Friday 10:50 a.m.–11:20 a.m.

Character encoding and Unicode in Python: How to (╯°□°)╯︵ ┻━┻ with dignity

Travis Fischer, Esther Nam

Audience level:
Intermediate
Category:
Best Practices & Patterns

Description

Every developer will inevitably feel the pain of character encoding issues. We will cover the fundamentals every Python developer should know on character encoding and Unicode. We will teach you how to identify the types of problems that occur when dealing with character encoding and outline a set of best practices and useful libraries which can be used to avoid and fix character encoding issues.

Abstract

When it comes to passing text from one application to another, developers will inevitably encounter (or create!) issues that are caused by the improper handling of character encoding. This talk will briefly cover the basic Unicode “facts of life”, describe the kinds of Unicode issues that commonly occur when dealing with data from multiple sources, and introduce a set of best practices and tools that can take the pain out of fixing many common Unicode encoding issues. Our goal in giving this talk is to make developers recognize the importance of handling Unicode encoding correctly.

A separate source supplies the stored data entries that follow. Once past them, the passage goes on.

DFT results

| crystal | symmetry | system | theory | remark | result |
|---|---|---|---|---|---|
| diamond cubic Si | Fd-3m | Al on Si's site next to interstitial Ni, in its lowest form at each charge | HSE | - | (0/-1) charge transition level above the VBM at -1.5% hydrostatic volume change 0.691 eV; (0/-1) charge transition level above the VBM at +1.5% hydrostatic volume change 0.736 eV; (0/-1) transition level above the valence band maximum under -2% biaxial (001) in-plane strain, for the lowest-energy orientation 0.624 eV; (0/-1) transition level above the valence band maximum under +2% biaxial (001) in-plane strain, for the lowest-energy orientation 0.600 eV; (0/-1) charge transition level above the VBM at -1% strain under uniaxial stress along [110], most favorable defect orientation 0.656 eV; (0/-1) charge transition level above the VBM at +1% strain under uniaxial stress along [110], most favorable defect orientation 0.687 eV |
| rutile TiO2 with 2 Ga for Ti and 1 W for Ti in 8 formula units | - | lowest arrangement found, stress-free, space group C2 | r2SCAN+rVV10 | not checked against measurements | average bond length dav of Ti 1.945 angstrom; minimum bond length around Ti 1.847 angstrom; effective number of neighbours coordinating titanium 5.7; max. Ti displacement from ideal site 0.14 angstrom; average bond length dav of W 1.908 angstrom; minimum bond length around W 1.852 angstrom |
| the reaction PF3* → PF2* + F* on Rh(211) | - | - | rev-vdW-DF2 | - | dTS(F-P), breaking bond 2.14 angstrom; magnitude of the TS imaginary frequency with the slab atoms held fixed 166 1/cm; net charge on the adsorbate at the saddle point (Bader partitioning) -0.34 e; ZPE(TS) − ZPE(reactant state) -0.04 eV |
| Cu | Fm-3m | cleavage along a (111) plane decorated with H interstitials, 6.03 H atoms/nm² (1 per 3 primitive surface cells), charge-neutral supercell, cleaved between atomic layers 2.06 Å apart | r²SCAN | - | decohesion energy without relaxation at a separation of 0.25 Å beyond the equilibrium interplanar spacing 0.252 J/m²; decohesion energy without relaxation at a separation of 0.45 Å beyond the equilibrium interplanar spacing 0.620 J/m²; decohesion energy without relaxation at a separation of 0.65 Å beyond the equilibrium interplanar spacing 0.995 J/m²; decohesion energy without relaxation at a separation of 0.9 Å beyond the equilibrium interplanar spacing 1.402 J/m²; decohesion energy without relaxation at a separation of 1.4 Å beyond the equilibrium interplanar spacing 1.955 J/m²; decohesion energy without relaxation at a separation of 2.2 Å beyond the equilibrium interplanar spacing 2.340 J/m² |
| I-exchanged Ge(111):H (one H per top Ge atom) with 7.2 H per nm² converted to I | - | in-plane supercell area: 1.25 nm2 | r2SCAN+rVV10 | from a provisional projection | baseline mean ICOHP per surviving Ge–Ge back bond, prior to modification, surface Ge that goes on to bond 1 added I -5.29 eV; back-bond strength as mean ICOHP after modification, intact Ge–Ge bonds of surface Ge bonded to 1 added I -5.23 eV |
| bare TiN(100) compared with a-Si3N4 terminated by 4.3 NH2 and 4.3 NH groups per nm² | - | initial uptake of bis(cyclopentadienyl)ruthenium after the inhibitor acetic acid (100 Pa; a full layer wherever it stays), partial pressure of the precursor: 10 Pa | transition-state theory on rev-vdW-DF2//r2SCAN+rVV10 (no better than guessing on published processes) | this method missed its lab check on sticking probabilities; first steps on ideal surfaces, not a film's selectivity; one patch of a glass that a learned potential made; the limits are for a further step that takes 1 s or no time; the slab has a lower form; this approach missed its lab check on selectivity; uptake on TiN(100) may be too low | lower limit of log10 of the uptake rate on TiN(100) over that on Si3N4 at 150 °C -8.5; lower limit of log10 of the uptake rate on TiN(100) over that on Si3N4 at 250 °C -9.0; lower limit of log10 of the uptake rate on TiN(100) over that on Si3N4 at 350 °C -7.4; upper limit of log10 of the uptake rate on TiN(100) over that on Si3N4 at 150 °C -4.1; upper limit of log10 of the uptake rate on TiN(100) over that on Si3N4 at 250 °C -3.1; upper limit of log10 of the uptake rate on TiN(100) over that on Si3N4 at 350 °C -2.5 |
| unimolecular gas-phase decomposition of SiF4(NH3) to SiF4 + NH3 | - | - | B2GP-PLYP-D3(BJ)//ωB97X-D3(BJ) | not checked against measurements | bond cleavage energy at 0 K 0.27 eV |
| aqueous-phase HF2⁻ attack cleaving the Hf–N linkage of the Hf(OH)3-NHHf(OH)3 cluster representing an oxidized hafnium nitride surface | - | 3 extra explicit H2O, [etchant] = 1 M, incoming ligand coordinates to the metal first | PBE0-D3(BJ)/SMD//B3LYP-D4 | this method missed its lab check; the metal has fewer neighbors than in many solids, so may react far more easily than its film; the metal may hold too few waters; ωB97M-V's barriers on metals are below measured ones; forms with a further bridge, which can be much lower, were left out | largest free energy barrier at 25 °C measured from the reactants or any preceding on- or off-pathway minimum 87.7 kJ/mol; per-bond log10 TST rate (rate in s⁻¹) for 1 M etchant at T = 25 °C -2.6 |
| the aqueous equilibrium [Pt(NH3)2(H2O)2]²⁺ + NH3 ⇌ [Pt(NH3)3(H2O)]²⁺ + H2O | - | - | ωB97M-V/SMD//B3LYP-D4 with 12 explicit outer waters | this method missed its lab check; the method's mean absolute error on like measurements is 1.8 log units | decadic logarithm of the complexation constant at 25 °C 9.2; standard Gibbs free energy of reaction at 25 °C -52.3 kJ/mol |
| isolated neutral As–La atom pair | - | lowest electronic state found, interaction energy divided by the bare nuclear Coulomb repulsion | scalar-relativistic r2SCAN | not checked against measurements; r2SCAN's free La atom has a configuration that isn't the lowest in CCSD(T) | screening function χ at an internuclear separation of 1.8 Å 0.000371; screening function χ at an internuclear separation of 2 Å -1.77e-05; screening function χ at an internuclear separation of 2.2 Å -0.000226 |
| gas-phase reaction Al(N(CH3)2)2(EtCp) → Al(cyclo[C(CH2CH2)CHCHCHCH])(N(CH3)2) + HN(CH3)2 | - | - | transition-state theory on CCSD(T)//PBE0-D3(BJ) with Lindemann falloff | the same calculation in ωB97M-V missed its lab check on main-group rates; a bond opens before this saddle, over an unknown barrier | log10 of an upper bound on the rate constant in s⁻¹ at 300 °C, in 100 Pa of N2 -2.0 |
| hydroxylated (101) surface of α-cristobalite SiO2, 4.9 OH nm⁻², all single silanols | - | reaction O-H* + YCp3 → O-Y(C5H5)2* + CpH (first ligand exchange), 1.63 nm² simulation cell | transition-state theory on r2SCAN+rVV10 | this method missed its lab check on barriers; the products lie above the transition state | base-10 logarithm of the rate constant (s⁻¹) at 100 °C, with the adsorbed state as the initial state 5.6; base-10 logarithm of the rate constant (s⁻¹) at 200 °C, with the adsorbed state as the initial state 7.1; base-10 logarithm of the rate constant (s⁻¹) at 300 °C, with the adsorbed state as the initial state 8.1; base-10 logarithm of the rate constant (s⁻¹) at 400 °C, with the adsorbed state as the initial state 8.8 |
| polar o-Hf0.5Zr0.5O2 co-doped on the cation sublattice with Ca (6.25%) and Nb (12.5%) | - | no applied stress, random alloy modelled by one Hf13Zr13Nb4Ca2O64 SQS, single-domain, axis convention: 1 the longest axis, 3 parallel to P on the fluorite-referenced branch | GGA-PBEsol | not checked against measurements | d33 -2.6 pm/V; d31 -3.6 pm/V; d32 -2.6 pm/V; d15 -2.3 pm/V; d24 11.3 pm/V; effective d33,f of a film clamped by its substrate, along c -4.59 pm/V |
| Nb replacing Ti at the 180° (110) DW in tetragonal-phase PbTiO3 | - | SrTiO3-clamped a and b axes, net charge +1 on the defect, crystal coordinates (0.5, 0.5, 0.5) in the non-polar parent cell, defect density on the wall 1 per 91 Å² | r2SCAN on r2SCAN+rVV10 geometries | not checked against measurements; uncorrected for its images' field, which can attract the wall | ΔE‡ of the domain-wall step through the defect, easier direction 0.311 eV; ΔE‡ of the domain-wall step through the defect, harder direction 0.313 eV; overall barrier to wall passage through the defect, lower-barrier direction 0.414 eV; Ea for domain-wall motion past the defect (overall, hard direction) 0.414 eV |
| In(acac)3 adsorbed on fluorinated bixbyite In2O3(111), with 10.1 F per nm² | - | coverage 0.56 per nm², intact | r2SCAN+rVV10 | partly dissociated, with a bond stretched by over 18%; one of several forms of this termination | energy cost of deforming the surface to its adsorbed geometry 1.32 eV; E_def(adsorbate) 2.89 eV; interaction energy of adsorbate and substrate frozen in their adsorbed geometries -6.75 eV; adsorption energy contribution from nonlocal vdW correlation -1.19 eV |
| CO on the (10-11) surface of ruthenium | - | - | rev-vdW-DF2 | this method missed its lab check on binding energies | adsorption free energy in the harmonic approximation at 200 °C and 10 Pa -1.04 eV; adsorption free energy in the harmonic approximation at 300 °C and 10 Pa -0.80 eV; adsorption free energy in the harmonic approximation at 400 °C and 10 Pa -0.57 eV |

Users should come away with a better understanding of how Unicode works in Python, a better appreciation for why it matters, and become aware of various strategies for dealing with cases where encoding issues break software. Attendees will be able to differentiate between the kinds of Unicode problems their application design should deal with (or prevent) and those that, in the end, can only be solved by writing some Python or using a library. We will walk through some real-world scenarios that caused us to bang our heads against the wall in frustration until we began to fully understand how Unicode works. We will cover how to avoid these problems and discovered some tools (including the python-ftfy library) which have solved some the unavoidable problems for us.